Brazil: Enauta Brings Another Atlanta Field Well Back Online after Pump Failure

(OE) Brazilian oil company Enauta has brought online another oil well at its Atlanta field in the Santos Basin, offshore Brazil, following a recent pumping system failure, and is now producing from two wells connected to the Petrojarl I FPSO.

As previously reported, the company – formerly Queiroz Galvao – had earlier this month said that the field was producing via one well only due to a failure in the pumping system which had caused two wells to stop producing.

The Atlanta field early production system has three wells, designed to operate with pumps inside the wells or pumps located on the seabed, linked to the Teekay Petrojarl I FPSO.

“With the failure of the pump inside the well, the seabed pump was activated on July 18th, 2021. Production quickly returned to the level recorded before the interruption, around 17,000 to 18,000 barrels per day,” Enauta said Tuesday.

“The seabed pump of the other well that had been stopped has also been enabled. As a result, the three wells are in operating condition. The resumption of production with three wells is scheduled for August 2021, when the repair of the oil heaters of the platform is expected
to be concluded,” Enauta said.

Enauta recently became the full owner of the offshore field after its partner Barra Energia decided to pull out.

According to World Energy Reports,’ the Atlanta field has proven oil reserves of 147 mil barrels + 57 mil cubic meters natural gas. 

“Atlanta oil is heavy – 14 degree API. Nearby Oliva, with 65 mil boe recoverable reserves, was to be developed as a satellite structure to the Atlanta field via a 20 km tieback, but Enauta in 2019 dropped Oliva as part of its development plan,”  information from WER’s recent floating production report shows.

FPSO Bids

Worth noting, Enauta is working to bring in a bigger FPSO to the Atlanta field to develop the offshore oil field fully, and in March launched the bidding process for the new (sort of) FPSO for the full development.
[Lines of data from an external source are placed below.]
[r²SCAN] A15 Nb3Pt(111) slab in Pm-3n: surface formation energy = 2.57 J/m^2
[r²SCAN] NiRh3Al5O in I-4m2: ρ_calc = 6.76 g cm⁻³, decomposition energy ΔE_d (compound minus competing phases) = 51 meV/atom, cohesive energy = 5.53 eV/atom, electronic DOS g(E_F) = 0.20 per eV per atom
[r²SCAN] ScHf5O11(OH) in P2_1/c: crystal elongation from the Wulff construction = 1.14, ECS flatness = 2.53, largest {hkl} Wulff area fraction = 53 %, average surface energy of the equilibrium crystal shape = 1.01 J/m^2, E_form (5 nm NP) = -3.478 eV/atom, Wulff crystal sphericity = 0.78
[r²SCAN+rVV10] (C6H10N2)Br2 in P-1: mean atomic volume = 10.4 Å³/atom; vs experimental value: volume = 10.66 Å³/atom (100 K, diffraction)
[r²SCAN] TmRhGe(301) slab in Pnma: E_vac − E_F = 3.95 eV
[HSEsol] MgTa2N4 in Fd-3m: formation energy = -1.22 eV/atom
[r²SCAN] Zn7Ga14Ge10N32 in Pm: total magnetic moment per atom = 0.00 μB per atom
[r²SCAN+rVV10] La7BiO12 in R-3: formation energy = -3.39 eV/atom
[r²SCAN] CuTaW3S8 in P6_3/mmc: formation energy = -0.88 eV/atom
[r²SCAN] WPd3 in R-3m: mean atomic volume = 15.1 Å³/atom
[r²SCAN+rVV10] MgScInSe4 in Imma: formation energy = -1.35 eV/atom
[r²SCAN] UW23N48 in C222, (010) surface: IP = 4.67 eV
[r²SCAN+rVV10] Tl2CdGeTe4(321) slab in I-42m: surface formation energy = 0.38 J/m^2
[RPBE against the same mixture] Tb6Mg23 in Fm-3m, compare: mixture: ΔE_RPBE vs. competing-phase mixture = 12 meV/atom
[r²SCAN] Sc8ThGe2S8 in Cmcm: mean atomic volume = 19.4 Å³/atom
[GGA-PBEsol] Pt6Al3Ge2Si(30-2) slab in P2_1: E_vac − E_F = 4.45 eV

Enauta said in March it expected that the bidding process for the full field development FPSO would be completed in 10 to 12 months, with companies with proven experience in developing similar projects invited to take part.

The bidding considers an FPSO with a capacity to process 50 thousand barrels of oil per day, to which 6 to 8 producing wells will be connected, including the 3 wells already – partially- in operation in the Early Production System (EPS).

According to Enauta, the bidding process considers the adaptation of an existing FPSO, which has never been deployed, made possible by an exclusive agreement for 12 months with an option to purchase signed by Enauta. The winning bidder will have the right to exercise this option.

According to WER, the existing FPSO in question is the OSX 2 FPSO, currently in storage in SE Asia. 

“This FPSO was completed in 2013 and went from the shipyard to storage site when the field operator (OGX) decided to not deploy the production unit. The winning bidder will have the right to exercise the purchase option and modify/use the OSX 2 on the [Atlanta field] project. Bids for the redeploy mods are now likely in Q4 2021,” World Energy Reports said in its recent FPS report.

FPSO Demand Booming – Suppliers Near Full Capacity

Rystad Energy recently said that more FPSO contracts had been awarded in the second quarter of 2021 than during the whole of 2020. The Norwegian firm said it expected FPSO awards to reach a total of 10 units in 2021. 

Rystad has also noted muted interest from suppliers for some recent FPSO tenders, citing a nearly full capacity with several suppliers unable to take on new projects.

Further, Rystad sees another 10 FPSO orders in 2022, which will, according to the Norwegian energy intelligence group, create “a very healthy project line-up for contractors, effectively doubling their pipeline.”